The Irvine-based 5G wireless technology equipment maker said March 1 that it had named Broadcom alumnus Ruehle its chief financial officer to drive the next phase of the company’s rapid growth.
Taking the company public is “certainly an alternative,” Ruehle told the Business Journal on March 12, adding that a buyout by another company is also among the options.
“You stage a company prepared to be a public company whatever the outcome is going to be, because that means you’re going to build the right things at the company. You wind up getting a very attractive buyout offer, OK, you consider that. Or you take the company to the public market. You keep your options open.”
He did not provide a time frame for such possible changes.
“The least likely is it stays a private company forever,” he said of the three options. “That’s not likely to happen.”
Broadcom IPO
Ruehle’s success at Broadcom is well known.
Ruehle joined what’s now Broadcom Corp. (Nasdaq: AVGO) in 1997, when it was based in Irvine, and managed its successful IPO and hyper revenue growth that created one of Orange County’s best-known, and most valuable, technology firms.
When he left Broadcom in 2006, the company was the leader in wireless communications semiconductors with revenue of $3.6 billion and a market cap in excess of $20 billion.
Rofougaran Siblings
He sees echoes of Broadcom in 5-year-old Movandi, which has raised about $70 million in funding to date, including a $27 million Series C a year ago. “I joined Movandi on the assumption that it has a very bright future,” Ruehle said. “I think the company is in a very strong position.”
Scott Burri, who had been CFO and is also a Movandi co-founder, has assumed the newly created position of chief administrative officer of the company, which counts 50 employees in Orange County.
Ruehle said this is the second time he has had the opportunity to work with Movandi co-founders Maryam Rofougaran and her brother Reza Rofougaran. The siblings are former executives at Broadcom, which moved its headquarters from Irvine to San Jose after it was acquired by Avago Technology Inc. in 2016.
“I was first introduced to Maryam and Reza when I acquired their company Innovent while at Broadcom in 2000 and watched them grow Broadcom’s wireless business to over a billion dollars and shipping billions of radios per year,” according to Ruehle.
“Most of my career has been with joining early-stage companies. Some of them I’ve been fortunate enough to get up to be very large companies,” Ruehle said.
“Can I help Movandi get to be a large public company? I’d love to do that. That’s what keeps me going.”
Prior to Broadcom, in 1987 he was the CFO of SynOptics Communications Inc. and led their IPO in 1988 and the merger with Wellfleet in 1994 that created Bay Networks.
Ruehle served most recently as financial chief of Bitvore, which applies artificial intelligence to the finance services industry.
5G Millimeter Wave
Among various industry developments, Verizon Communications Inc. (Nasdaq: VZ) said last May it will use equipment from Movandi to help expand its 5G networks.

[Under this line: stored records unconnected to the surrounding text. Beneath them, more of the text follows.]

* BiIn<sub>5</sub>Se (space group P2<sub>1</sub>/m, #11): r2SCAN+rVV10 volume 28.3 Å³/atom
* CCrTi<sub>3</sub> (space group Cmcm, #63): r2SCAN volume 14.3 Å³/atom
* Mn<sub>8</sub>ScTi<sub>3</sub> (space group C2/m, #12): r2SCAN volume 14.9 Å³/atom
* B<sub>6</sub>Ni<sub>20</sub>V<sub>3</sub> (space group Fm-3m, #225): r2SCAN volume 9.6 Å³/atom
* Zn3TeSe2O4 (space group P1): r2SCAN+rVV10 volume 17.1 Å³/atom
* BeNb<sub>6</sub>Sn (space group Pm-3, #200): r2SCAN volume 17.4 Å³/atom
* B<sub>16</sub>BeMn<sub>3</sub> (space group P2/m, #10): r2SCAN volume 7.2 Å³/atom
* MoNi<sub>2</sub>O<sub>5</sub> (space group P-1, #2): r2SCAN+U volume 11.7 Å³/atom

When I1 La1 O1 (P4/nmm) (temperature: 300, mass of: I, mass: 66.4) is calculated with Boltzmann equation in r2SCAN+rVV10, with I's mass set to 66.4, the share of κ_lat due to interband phonon tunnelling at 300 K (r2SCAN, Boltzmann equation, mass substitution on one element) is 1.26 %, the four-phonon scattering fraction for heat-carrying modes at 300 K from the Boltzmann transport equation with r2SCAN and an altered atomic mass for one element is 8.7 %, the κ-weighted median phonon MFP at 300 K with mass substitution on one element (Boltzmann transport, r2SCAN meta-GGA) is 35.5 nm, the κL along a at 300 K (BTE, r2SCAN, one element's mass modified) is 10.91 W m-1 K-1, the κl,b (300 K, BTE, r2SCAN, mass substitution on one element) is 10.91 W m-1 K-1 and the lattice thermal conductivity along the c axis at 300 K (BTE, r2SCAN, one element's mass modified) is 1.12 W m-1 K-1. We ran an optimally tuned hybrid with spin-orbit coupling on Ag1 B1 O4 Zn2 (I4̄2m) and found that its calculated Eg is 2.78 eV. When hafnium nickel phosphide (Hf₄NiP) (I422) is calculated with r2SCAN meta-GGA, the net magnetization is 0.00 Bohr magnetons per atom. We ran r2SCAN+rVV10 on Zn3BeTe4 (P-43m) and found that its lowest zone-center optical phonon frequency is 59 cm⁻¹, its highest zone-centre vibrational frequency including the LO shift is 428 cm⁻¹ and its average polar-mode frequency ⟨ω⟩ is 168 cm⁻¹.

When Cd7Se6Cl2 [P-4m2] is calculated with r2SCAN+rVV10, the calculated difference between the minimum direct gap and the fundamental band gap of the freestanding monolayer is 0.00 eV, the isolated-layer ionization energy IE (work function if metallic) is 6.83 eV, the work function difference ΔΦ between the two faces of a free-standing layer is 0.00 eV, the calculated bulk-to-monolayer band-gap widening is 0.12 eV and the 2D magnetization M<sub>2D</sub> of a freestanding layer is 0 μB per nm².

Formula, Case, Theory, Remark, Shortest O-Hf bond length between adsorbate and surface [angstrom], Maximum change in Ru–O bond length upon adsorption [angstrom]
RuO4 adsorbed on fluorinated monoclinic HfO2(001) with 7.6 bridging F per nm², "intact molecule, surface coverage 0.95 nm^-2", r²SCAN+rVV10, "one of several forms of this termination; the surface is metastable, as it has a lower form", 2.30, 0.029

According to r2SCAN+rVV10, InAl3STe5 (space group Cm, #8) (external pressure of 3 GPa) has a mean atomic volume of 27 A^3/atom. According to MACE-MPA-0 (machine-learned potential), Ni2Fe3Co2 (space group Imm2) has a mean atomic volume of 11 A^3/atom. In the lab, unstrained PtSe2 (P-3m1) shows a volume of 20.18 Å³/atom (diffraction). According to LDA, 1T-PtSe2 (space group P-3m1) (-1% uniaxial strain along [11-20]) has a mean atomic volume of 20 A^3/atom. According to HSE06, YPd4Cu2Si (space group R-3m, #166) ((0001) in-plane biaxial strain of +0.75%) has a mean atomic volume of 15 A^3/atom. In experiments on unstrained NiTi (P-3), the volume is 13.66 Å³/atom (diffraction). At the MEAM (force field) level, NiTi (space group P-3) (+1% biaxial strain in the (0001) plane) (remark: doubtful) shows a mean atomic volume of 14 A^3/atom. According to MACE-MPA-0 (machine-learned potential), Mn5Ni6Si (space group Immm, #71) has a mean atomic volume of 12 A^3/atom. According to SevenNet-0 (machine-learned potential), Al7P2As3Bi2 (space group R3m, #160) has a mean atomic volume of 25 A^3/atom. According to PBEsol, Na2MnF6 (space group P-31m, #162) has a mean atomic volume of 13 A^3/atom. Experiment gives unstrained ZrO2 (Pca21) a volume of 11.28 Å³/atom (diffraction). At the PBEsol level, ZrO2 (space group Pca2_1, #29) ((010) in-plane biaxial strain of -3%) shows a mean atomic volume of 11 A^3/atom. At the PET-OMat-S (machine-learned potential) level, Ti2Mo2AgCu5 (space group P4mm, #99) shows a mean atomic volume of 14 A^3/atom. At the PBEsol level, PdNi6Ag3Sn2 (space group P-3m1, #164) shows a mean atomic volume of 14 A^3/atom. According to PBEsol, ZnHgSi2P4 (space group I-4, #82) has a mean atomic volume of 20 A^3/atom.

Movandi is focused on new 5G millimeter wave (mmWave) technology and RF systems solutions. 5G is short for the fifth generation of cellular wireless technology on its way in the U.S and is said to have download speeds 100 times faster than 4G.

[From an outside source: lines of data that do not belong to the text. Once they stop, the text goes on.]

DFT results

formula, functional, remark, result
"C2/c BiVO4(11-1) on I41/a AgTcO4(101), fit 2", r²SCAN+rVV10 with HSE06 band edges, -, VBO (BiVO4 relative to AgTcO4) 0.406 eV; CBO (BiVO4 relative to AgTcO4) 1.03 eV
"cubic NaF (100)/rhombohedral RbPrSe2 (10-14), coincidence cell 2", r²SCAN+rVV10 with HSE06 band edges, 4f levels left out, VBO (NaF relative to RbPrSe2) -4.65 eV; CBO (NaF relative to RbPrSe2) 1.67 eV
"tetragonal MgF2 (110)/tetragonal XeF2 (101), coincidence cell 3", r²SCAN+rVV10 with HSE06 band edges, -, VBO (MgF2 relative to XeF2) -1.73 eV; CBO (MgF2 relative to XeF2) 4.02 eV
"hexagonal PbI2 (0001) [4H polytype]/InSe (0001) (P6_3/mmc), coincidence cell 2", r²SCAN+rVV10 with HSE06 band edges, -, VBO (PbI2 relative to InSe) -0.844 eV; CBO (PbI2 relative to InSe) 0.233 eV
cubic LiCl (100)/monoclinic BiVO4 (010), r²SCAN+rVV10 with HSE06 band edges, -, VBO (LiCl relative to BiVO4) -0.0605 eV; CBO (LiCl relative to BiVO4) 4.69 eV
F-43m ZnSe(110) on Fm-3m Ba2MgWO6(110), r²SCAN+rVV10 with HSE06 band edges, -, VBO (ZnSe relative to Ba2MgWO6) 2.03 eV; CBO (ZnSe relative to Ba2MgWO6) 0.0875 eV
cubic ZnS (110)/orthorhombic BaZnOS (010), r²SCAN+rVV10 with HSE06 band edges, -, VBO (ZnS relative to BaZnOS) 0.194 eV; CBO (ZnS relative to BaZnOS) 0.220 eV
hexagonal AgCoO2 (0001)/hexagonal WS2 (0001), r²SCAN+rVV10 with HSE06 band edges, -, VBO (AgCoO2 relative to WS2) -0.270 eV; CBO (AgCoO2 relative to WS2) 1.02 eV
orthorhombic MgTi2O5 (110)/orthorhombic YScO3 (110), r²SCAN+rVV10 with HSE06 band edges, -, VBO (MgTi2O5 relative to YScO3) -0.557 eV; CBO (MgTi2O5 relative to YScO3) -2.41 eV
tetragonal LuVO4 (100)/orthorhombic Ca2GeO4 (101), r²SCAN+rVV10 with HSE06 band edges, -, VBO (LuVO4 relative to Ca2GeO4) -0.443 eV; CBO (LuVO4 relative to Ca2GeO4) -1.47 eV
rhombohedral NaTlO2 (10-14)/cubic GaAs (110), r²SCAN+rVV10 with HSE06 band edges, -, VBO (NaTlO2 relative to GaAs) -2.18 eV; CBO (NaTlO2 relative to GaAs) -1.66 eV
cubic BaF2 (111)/tetragonal CuPN2 (100), r²SCAN+rVV10 with HSE06 band edges, -, VBO (BaF2 relative to CuPN2) -3.61 eV; CBO (BaF2 relative to CuPN2) 1.94 eV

“Bill is an ideal fit for Movandi as we further solidify our position as the leader in 5G,” said Maryam Rofougaran.
The siblings’ task is to help keep the super-fast system’s signal moving across all sorts of terrain filled with various obstacles. The 5G millimeter wave networks can carry a lot of data, but there have been questions about the networks’ suitability over long distances.
The company makes a variety of integrated circuits, antennas, systems and algorithms designed to be used by operators of 5G wireless networks.